Although we have found that DCS did not properly plead abandonment by
incarcerated parent for failure to visit, “a ground for termination not included in the petition
properly can be found if the ground was tried by implied consent.” In re Eimile A.M., No.
E2013-00742-COA-R3-PT, 2013 WL 6844096, at *5 (Tenn. Ct. App. Dec. 26, 2013)
(quoting In re Anthony R., 2013 WL 500829, at *4 n.5). In determining whether a ground
was tried by implied consent, it must be clear “that the parent fully understood that this
particular upheld ground for termination was being tried and that the parent impliedly
consented to the trial of that ground even though it had not been pled.” In re Johnny K.F.,
2013 WL 4679269, at *8. Additionally, it must be clear that “the evidence presented
relevant to the unpled ground had no relevance to any other issue being presented to the
[t]rial [c]ourt.” In re Eimile A.M., 2013 WL 6844096, at *5 (emphasis added). In
reviewing the record, we cannot say that Parents “fully understood” this ground was being
tried by implied consent, In re Johnny K.F., 2013 WL 4679269, at *8, nor can we say
evidence on this ground “had no relevance to any other issue.” In re Eimile A.M., 2013
WL 6844096, at *5.

### Exercises
a – List every case whose name is cited in the passage on implied consent, giving each name once.
b – Using the passage on implied consent, answer these questions.
(i) Which ground for termination did DCS not properly plead?
(ii) What full date appears in the first citation of In re Eimile A.M.?
(iii) After the words "we cannot say that Parents", which two words are placed in quotation marks?

### Recorded information

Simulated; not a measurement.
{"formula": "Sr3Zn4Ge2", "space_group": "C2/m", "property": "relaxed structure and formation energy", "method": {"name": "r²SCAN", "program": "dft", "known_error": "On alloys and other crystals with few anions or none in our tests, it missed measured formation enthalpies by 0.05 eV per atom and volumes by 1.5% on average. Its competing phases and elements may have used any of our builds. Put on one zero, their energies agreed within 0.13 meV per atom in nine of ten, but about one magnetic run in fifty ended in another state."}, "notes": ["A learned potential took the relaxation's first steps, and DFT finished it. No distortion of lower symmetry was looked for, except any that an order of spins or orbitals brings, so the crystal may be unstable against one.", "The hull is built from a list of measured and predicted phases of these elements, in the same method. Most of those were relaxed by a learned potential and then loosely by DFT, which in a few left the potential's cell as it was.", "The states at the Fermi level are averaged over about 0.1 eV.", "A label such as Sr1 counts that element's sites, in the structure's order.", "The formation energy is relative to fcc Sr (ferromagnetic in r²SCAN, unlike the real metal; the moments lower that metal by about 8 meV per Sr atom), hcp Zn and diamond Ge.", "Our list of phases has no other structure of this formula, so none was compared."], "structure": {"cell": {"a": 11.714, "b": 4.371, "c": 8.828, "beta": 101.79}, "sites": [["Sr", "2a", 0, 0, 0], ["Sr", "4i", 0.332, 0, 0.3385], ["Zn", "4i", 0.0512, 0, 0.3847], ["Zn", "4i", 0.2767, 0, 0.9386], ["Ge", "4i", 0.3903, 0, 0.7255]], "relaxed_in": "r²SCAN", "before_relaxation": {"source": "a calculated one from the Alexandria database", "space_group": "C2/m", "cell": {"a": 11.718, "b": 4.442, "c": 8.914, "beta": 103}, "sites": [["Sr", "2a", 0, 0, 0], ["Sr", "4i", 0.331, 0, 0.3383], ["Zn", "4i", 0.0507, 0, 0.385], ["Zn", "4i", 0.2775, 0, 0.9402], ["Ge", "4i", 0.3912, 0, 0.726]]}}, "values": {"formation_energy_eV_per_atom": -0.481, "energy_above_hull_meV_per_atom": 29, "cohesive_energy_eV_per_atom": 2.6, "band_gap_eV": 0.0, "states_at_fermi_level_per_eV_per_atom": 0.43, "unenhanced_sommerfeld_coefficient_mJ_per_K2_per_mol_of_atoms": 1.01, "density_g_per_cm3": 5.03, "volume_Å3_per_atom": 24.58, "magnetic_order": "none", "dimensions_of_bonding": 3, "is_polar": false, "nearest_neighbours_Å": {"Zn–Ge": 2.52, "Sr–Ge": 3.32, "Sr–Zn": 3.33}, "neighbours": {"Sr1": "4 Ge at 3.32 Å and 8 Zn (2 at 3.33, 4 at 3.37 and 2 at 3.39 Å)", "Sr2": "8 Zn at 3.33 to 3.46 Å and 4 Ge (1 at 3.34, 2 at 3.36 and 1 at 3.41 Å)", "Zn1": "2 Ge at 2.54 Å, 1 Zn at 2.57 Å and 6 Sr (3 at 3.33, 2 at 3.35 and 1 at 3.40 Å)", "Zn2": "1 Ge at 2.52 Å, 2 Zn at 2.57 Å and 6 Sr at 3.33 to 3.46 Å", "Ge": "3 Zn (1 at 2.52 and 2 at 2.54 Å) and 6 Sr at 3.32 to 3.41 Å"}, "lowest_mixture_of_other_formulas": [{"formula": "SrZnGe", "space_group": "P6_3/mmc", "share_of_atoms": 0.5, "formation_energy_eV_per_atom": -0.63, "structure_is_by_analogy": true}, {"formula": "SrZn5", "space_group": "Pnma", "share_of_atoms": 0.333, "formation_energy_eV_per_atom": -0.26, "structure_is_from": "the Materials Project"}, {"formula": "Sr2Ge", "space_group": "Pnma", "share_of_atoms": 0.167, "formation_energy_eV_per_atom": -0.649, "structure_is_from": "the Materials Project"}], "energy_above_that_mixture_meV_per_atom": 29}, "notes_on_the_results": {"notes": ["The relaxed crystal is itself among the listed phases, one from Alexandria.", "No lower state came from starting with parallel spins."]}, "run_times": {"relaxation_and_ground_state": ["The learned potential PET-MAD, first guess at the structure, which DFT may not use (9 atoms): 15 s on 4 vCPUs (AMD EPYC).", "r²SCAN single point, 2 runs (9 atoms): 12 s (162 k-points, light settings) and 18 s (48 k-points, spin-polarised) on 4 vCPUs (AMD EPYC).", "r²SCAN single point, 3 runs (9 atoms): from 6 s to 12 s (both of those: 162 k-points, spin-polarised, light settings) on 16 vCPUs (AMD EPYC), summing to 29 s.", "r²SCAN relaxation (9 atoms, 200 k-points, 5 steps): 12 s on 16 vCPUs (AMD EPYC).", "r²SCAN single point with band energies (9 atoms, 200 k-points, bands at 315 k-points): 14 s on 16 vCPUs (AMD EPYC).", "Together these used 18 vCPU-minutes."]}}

### Written answers
a –
In re Eimile A.M.
In re Anthony R.
In re Johnny K.F.

b –
(i) Abandonment by incarcerated parent for failure to visit
(ii) Dec. 26, 2013
(iii) "fully understood"